Re: Mixed-Script confusables in prog.languages from Reini Urban on 2016-12-14 (Unicode Mail List Archive)

From: Reini Urban <reini_at_cpanel.net>
Date: Wed, 14 Dec 2016 18:44:39 +0100

> On Dec 5, 2016, at 3:31 PM, Richard Wordingham <richard.wordingham_at_ntlworld.com> wrote:
>
> On Mon, 5 Dec 2016 09:31:11 +0100
> Reini Urban <reini_at_cpanel.net> wrote:
>
>>> On Dec 4, 2016, at 11:45 PM, Richard Wordingham
>>> <richard.wordingham_at_ntlworld.com> wrote:
>>>
>>> On Sun, 4 Dec 2016 12:09:36 +0100
>>> Reini Urban <reini_at_cpanel.net> wrote:
>>>
>>>> * normalize identifiers (NFC) and only store normalized variants.
>>>> this should catch bidi spoofs, combining characters and such.
>>>
>>> That doesn't catch bidi spoofs.
>>
>> Right.
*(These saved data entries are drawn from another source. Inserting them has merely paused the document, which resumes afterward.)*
Simulation summary

According to r2SCAN, ordered NiZr0.625Ti0.375 [I4/mmm, no. 139] (under +1.5% shear between [100] and [001]) has a mean distance to the closest neighbouring atom of 2.634 angstrom, a shortest bond length from Zr to its first coordination sphere of 2.587 angstrom and a maximum first-shell bond length around zirconium of 3.154 angstrom.
According to r2SCAN+rVV10, PtHf2Zr2Se10 [P3m1, no. 156] (uniaxially strained by +1.5% along [11-20], zero transverse strain) has a mean distance to the closest neighbouring atom of 2.645 angstrom, a shortest bond length from Se to its first coordination sphere of 2.522 angstrom and a maximum first-shell bond length around selenium of 2.698 angstrom.
According to r2SCAN, In2PdY6 [P-62m, no. 189] (under +2.4% shear between [1-100] and [11-20]) has a mean distance to the closest neighbouring atom of 3.108 angstrom, a shortest bond length from Pd to its first coordination sphere of 2.879 angstrom and a maximum first-shell bond length around palladium of 2.902 angstrom.
According to PET-OMAD-S (machine-learned potential), SnCu2As2 [I-42d, no. 122] has a mean atomic volume of 20.3 Å³/atom.
At the r2SCAN+D3(BJ) level, gamma-glycine (C2H5NO2) (pressure: 1 GPa) shows a calculated bandgap energy of 5.52 eV. Experimentally, C2H5NO2 (P31) at ambient pressure has an optical gap of 4.86 eV (UV-vis transmission).
According to PET-OMat-S (machine-learned potential), SnCoTi [P-62m, no. 189] (remark: without LO-TO splitting) has a highest-frequency Γ mode without LO–TO splitting of 254 cm⁻¹.
At the r2SCAN level, vacancy-ordered double perovskite cesium tellurium bromide (uniaxial strain ∥ [001]: +1.5%) shows an E_strain of 0.299 meV/atom and a uniaxial stress (tension positive) of 0.189 GPa.
According to PET-OMat-S (machine-learned potential), Ta3Hf2Cr3C8 [P2/m, no. 10] (uniaxial strain ∥ [001]: +1.5%) has an E_strain of 2.377 meV/atom and a uniaxial stress (tension positive) of 4.798 GPa.
At the OFR2 level, Ni4PtFe [Cmmm, no. 65] (+4.5% biaxial strain parallel to (100)) shows a DOS within ~0.2 eV of E_F of 0.989 states/eV per atom, a spin polarisation in the vicinity of the Fermi level of -66.33 % and a largest single-site spin moment (m_max) of 3.058 μB.
According to vdW-DF2, CoPbBaGe2 [I4mm, no. 107] has a calculated bandgap energy of 0.00 eV.
According to r2SCAN, NbNO5 [P4/nmm, no. 129] has a directionally averaged hole effective mass (harmonic mean) of 2.114 m0, a Hill shear modulus of 77.17 GPa, a modulus of elasticity (Hill average) of 196.9 GPa, an elastic modulus C11 of 398.3 GPa and an elastic modulus C12 of 93.71 GPa.
At the r2SCAN+rVV10 level, Si5H10N2Te2 [C2/c] (at 6 GPa) shows a mean atomic volume of 11.8 Å³/atom.
At the optPBE-vdW level, 3R-niobium disulfide shows a mean atomic volume of 20.3 Å³/atom.
At the AM05 level, molybdenum mononitride (MoN) [P6_3/mmc, no. 194] (under +4.5% shear between [0001] and [11-20]) shows a calculated bandgap energy of 0.00 eV. Experiment gives unstrained MoN (phase not stated) a band gap of 0 eV (a metal, no gap).
According to PBEsol, Sc2Pr2BaO7 [I4/mmm, no. 139] has a mass per unit volume of 6.158 g/cc, a mean distance to the closest neighbouring atom of 2.149 angstrom, an a of 4.049 angstrom, a c-axis lattice parameter of 20.43 angstrom and an avg. NN distance at the Ba site (12 neighbors) of 2.989 angstrom.
At the PBEsol level, CaPbSeS [P4mm] shows a lowest zone-center optical phonon frequency (negative if imaginary) of 33.58 cm⁻¹.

Bidi spoofs are already caught by the IDStart, IDContinue rule.
>>
>> i.e. ‮goog‬le <U+202E (right-to-left override), g, o, o, g, U+202C
>> (pop directional formatting), l, e> is already caught as illegal.
>>
>> Mixing RTL scripts, such as Arabic with Latin is not caught with the
>> mixed-script rule per se.
>>
>>>> * check each unicode code point for its Script property and besides
>>>> Latin, Common and Inherited only allow the first script, but error
>>>> on any other mixed script. Additional scripts need to be declared.
>>>> https://github.com/perl11/cperl/issues/229
>>>>
>>>> in perl like this:
>>>> use utf8 ‘Greek’, ‘Cyrillic’;
>>>
>>> Your rule isn't clear. Would an identifier like ψ_S be
>>> automatically allowed?
>>
>> ψ_S contains Greek U+03C8, Common and Latin. Since Latin and Common
>> are always allowed, the only new script is Greek. The first
>> non-default script is automatically and silently allowed, only a mix
>> with another non-default script, such as Cyrillic would error or need
>> an explicit declaration.
>>
>> So ψ_S alone is fine, if everything else is Greek.
>> But mixing with the Cyrillic version would lead to an error.
>>
>>> I presume you're handling the spoofing of the SMALL PHI characters
>>> by other means.
>>
>> The spoof attempt would be ѱ_S with Cyrillic U+0471, Common, Latin.
>> 2 mixed scripts which are illegal, if undeclared.
>> Same with PHI, which exists as Greek or Cyrillic. Most of Greek
>> characters have confusable Cyrillic counterparts, that’s why a
>> declaration of use utf8 ‘Greek’, ‘Cyrillic’; i.e. mixing those two
>> sounds highly dangerous. With the UCD confusable table this would be
>> an error. In my rule not, since the user declared those two scripts
>> to be mixed.
>
> The choice with PHI includes:
>
> U+0278 LATIN SMALL LETTER PHI
> U+03C6 GREEK SMALL LETTER PHI
>
> a Greek (!) script character with compatibiity decomposition to U+03C6
>
> U+03D5 GREEK PHI SYMBOL
>
> and a whole host of common script characters with compatibility
> decomposition to U+03C6:
>
> U+1D6D7 MATHEMATICAL BOLD SMALL PHI
> U+1D6DF MATHEMATICAL BOLD PHI SYMBOL
> U+1D711 MATHEMATICAL ITALIC SMALL PHI
> U+1D719 MATHEMATICAL ITALIC PHI SYMBOL
> U+1D74B MATHEMATICAL BOLD ITALIC SMALL PHI
> U+1D753 MATHEMATICAL BOLD ITALIC PHI SYMBOL
> U+1D785 MATHEMATICAL SANS-SERIF BOLD SMALL PHI
> U+1D78D MATHEMATICAL SANS-SERIF BOLD PHI SYMBOL
> U+1D7BF MATHEMATICAL SANS-SERIF BOLD ITALIC SMALL PHI
> U+1D7C7 MATHEMATICAL SANS-SERIF BOLD ITALIC PHI SYMBOL
>
> They are all ID_Start.

Oh my. Dragons beware. So I need to add some trie tables to add warnings with those rules also.
I don’t want to error on some obscure confusables rule only yet.
perl doesn’t even ship the security tables, so people are not aware of it.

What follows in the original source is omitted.